Even after Signa “fire on the roof”: high-risk business with commercial real estate

Industry representatives are confident and believe that the low point in the real estate industry will (soon) be overcome. But interest rates and construction costs are still high, and the sand in the economy’s gears won’t disappear overnight. Economic forecasts had to be revised downwards several times this year.

Financial market supervision and National Bank are concerned that there are greater risks in the commercial real estate market in particular than are previously known. If these risks were to materialize, this could in turn have negative consequences for the banks and the entire Austrian economy.

The experts see the mega-bankruptcy of the Signa empire around former star investor Rene Benko as nothing more than a warning and something like the tip of an iceberg. There is currently “fire on the roof” in the sector. The insolvency of the Signa Group is not an isolated case. “There are many medium-sized developers in the three-digit million range who are also in difficulties,” said FMA board member Eduard Müller at the crowded “15. Supervisory Conference” in Vienna.

“Striking” rate

The National Bank’s chief economist, Birgit Niessner, also presented the audience with data that is somewhat worrying. In commercial real estate, the rate of non-performing loans rose from 1.7 to 4.8 percent in one year.

And a “striking” 37 percent of commercial real estate loans have a so-called “loan-to-value ratio” of over 100 percent or are unsecured at all.

To explain: The loan-to-value ratio measures the relationship between the loan amount and the value of the property and is a measure of the risk of a loan for the bank.
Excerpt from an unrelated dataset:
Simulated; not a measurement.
{"formula": "Zr2Pd2AgAuIn2", "space_group": "P-4m2", "property": "relaxed structure and formation energy", "method": {"name": "r²SCAN", "program": "dft", "known_error": "On alloys and other crystals with few anions or none in our tests, it missed measured formation enthalpies by 0.05 eV per atom and volumes by 1.5% on average. Its competing phases and elements may have used any of our builds. Put on one zero, their energies agreed within 0.13 meV per atom in nine of ten, but about one magnetic run in fifty ended in another state."}, "notes": ["A learned potential took the relaxation's first steps, and DFT finished it. No distortion of lower symmetry was looked for, except any that an order of spins or orbitals brings, so the crystal may be unstable against one.", "The values with spin–orbit coupling rest on a further run, with no atom moved. All the others leave it out.", "The hull is built from a list of measured and predicted phases of these elements, in the same method. Most of those were relaxed by a learned potential and then loosely by DFT, which in a few left the potential's cell as it was.", "In our tests the cohesive energies of 22 transition metals missed by 0.4 eV per atom on average, and a compound carries its elements' errors in proportion.", "The states at the Fermi level are averaged over about 0.1 eV.", "A label such as Pd1 counts that element's sites, in the structure's order.", "Our list of phases has no other structure of this formula, so none was compared."], "values": {"formation_energy_eV_per_atom": -0.559, "energy_above_hull_meV_per_atom": 48, "cohesive_energy_eV_per_atom": 4.39, "band_gap_eV": 0.0, "states_at_fermi_level_per_eV_per_atom": 0.39, "unenhanced_sommerfeld_coefficient_mJ_per_K2_per_mol_of_atoms": 0.92, "density_g_per_cm3": 10.4, "volume_Å3_per_atom": 18.55, "magnetic_order": "none", "formation_energy_with_spin_orbit_eV_per_atom": -0.566, "band_gap_with_spin_orbit_eV": 0.0, "states_at_fermi_level_with_spin_orbit_per_eV_per_atom": 0.4, "dimensions_of_bonding": 3, "is_polar": false, "nearest_neighbours_Å": {"Zr–Au": 2.86, "Zr–Pd": 2.86, "Ag–In": 2.87, "Pd–In": 2.87}, "neighbours": {"Zr": "4 Pd (2 at 2.86 and 2 at 2.91 Å), 2 Au at 2.86 Å, 2 Ag at 2.91 Å and 6 In (1 at 3.32 and 5 at 3.34 Å)", "Pd1": "4 In at 2.87 Å, 4 Zr at 2.91 Å, 2 Au at 3.33 Å and 4 Ag at 3.34 Å", "Pd2": "4 Zr at 2.86 Å, 4 In at 2.91 Å, 2 Ag at 3.33 Å and 4 Au at 3.34 Å", "Ag": "4 In at 2.87 Å, 4 Zr at 2.91 Å and 6 Pd (2 at 3.33 and 4 at 3.34 Å)", "Au": "4 Zr at 2.86 Å, 4 In at 2.91 Å and 6 Pd (2 at 3.33 and 4 at 3.34 Å)", "In": "4 Pd (2 at 2.87 and 2 at 2.91 Å), 2 Ag at 2.87 Å, 2 Au at 2.91 Å and 6 Zr (1 at 3.32 and 5 at 3.34 Å)"}, "lowest_mixture_of_other_formulas": [{"formula": "Pd2ZrIn", "space_group": "Fm-3m", "share_of_atoms": 0.5, "formation_energy_eV_per_atom": -0.752, "structure_is_from": "the Materials Project"}, {"formula": "ZrAuIn", "space_group": "F-43m", "share_of_atoms": 0.375, "formation_energy_eV_per_atom": -0.617, "structure_is_from": "the Materials Project"}, {"formula": "Ag", "share_of_atoms": 0.125}], "energy_above_that_mixture_meV_per_atom": 48}, "structure": {"cell": {"a": 4.718, "c": 6.666}, "sites": [["Zr", "2g", 0, 0.5, 0.2569], ["Pd", "1a", 0, 0, 0], ["Pd", "1c", 0.5, 0.5, 0.5], ["Ag", "1b", 0.5, 0.5, 0], ["Au", "1d", 0, 0, 0.5], ["In", "2g", 0, 0.5, 0.7553]], "relaxed_in": "r²SCAN", "before_relaxation": {"source": "a calculated one from the Open Quantum Materials Database", "space_group": "P-4m2", "cell": {"a": 4.749, "c": 6.7}, "sites": [["Zr", "2g", 0, 0.5, 0.2558], ["Pd", "1a", 0, 0, 0], ["Pd", "1c", 0.5, 0.5, 0.5], ["Ag", "1b", 0.5, 0.5, 0], ["Au", "1d", 0, 0, 0.5], ["In", "2g", 0, 0.5, 0.7539]]}}, "notes_on_the_results": {"notes": ["The formation energy is relative to ω-Zr (lower in r²SCAN than its usual form), fcc Pd (ferromagnetic in r²SCAN, unlike the real metal; the moments lower that metal by about 10 meV per Pd atom), fcc Ag, fcc Au and tetragonal In.", "No lower state came from starting with parallel or opposed spins."]}, "run_times": {"relaxation_and_ground_state": ["The learned potential PET-MAD, first guess at the structure, which DFT may not use (8 atoms): 63 s on 4 vCPUs (AMD EPYC).", "r²SCAN single point, 10 runs: from 10 s (8 atoms, 216 k-points, light settings) to 41 s (16 atoms, 128 k-points, spin-polarised, light settings) on 4 vCPUs (AMD EPYC), summing to 3.7 min.", "r²SCAN single point, 2 runs (16 atoms, spin-polarised, light settings): 17 s (108 k-points) and 18 s (128 k-points) on 16 vCPUs (AMD EPYC).", "r²SCAN relaxation (8 atoms, 256 k-points, 4 steps): 27 s on 4 vCPUs (AMD EPYC).", "r²SCAN single point with band energies (8 atoms, 294 k-points, bands at 157 k-points): 35 s on 4 vCPUs (AMD EPYC).", "r²SCAN single point with density of states (8 atoms, 108 k-points, 864-point k-mesh for the density of states): 22 s on 4 vCPUs (AMD EPYC).", "r²SCAN+SOC single point with density of states (8 atoms, 108 k-points, 864-point k-mesh for the density of states): 23 s on 16 vCPUs (AMD EPYC).", "Together these used 40 vCPU-minutes."]}}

In view of the data, Ursula Hauser-Rethaller, banking supervision expert at the FMA, defended the new equity buffer of one percent that was decided last week and which banks must comply with for commercial real estate loans from 2025.

However, bank representatives such as Claudia Höller, board member of BKS Bank, consider this buffer to be extremely dispensable. “I have no imagination as to what a sectoral system buffer – especially if it comes next year – is supposed to bring in terms of financial stability,” says Höller.

Signa: “A Tragedy”

In their opinion, the various banking regulations, especially Basel IV, adequately cover real estate risks. Banker Höller: “Signa is a tragedy for me. But I would neither demonize nor write off the commercial real estate sector because of that.”

It is undisputed that Austria’s banks are disproportionately involved in commercial real estate compared to the EU. According to Hauser-Rethaller, the exposure of domestic banks is 127 billion euros. That’s around 13 percent of the balance sheet total or around a quarter of Austria’s annual economic output. At 14 banks, loans in the commercial real estate sector even exceed 40 percent of total assets.

“This high proportion of commercial real estate loans, where the loan-to-value ratio is very high, is also a risk to which we are unfortunately particularly exposed in Austria. As a supervisory authority, the FMA is obliged to react to changes in the risk situation,” explains the FMA expert.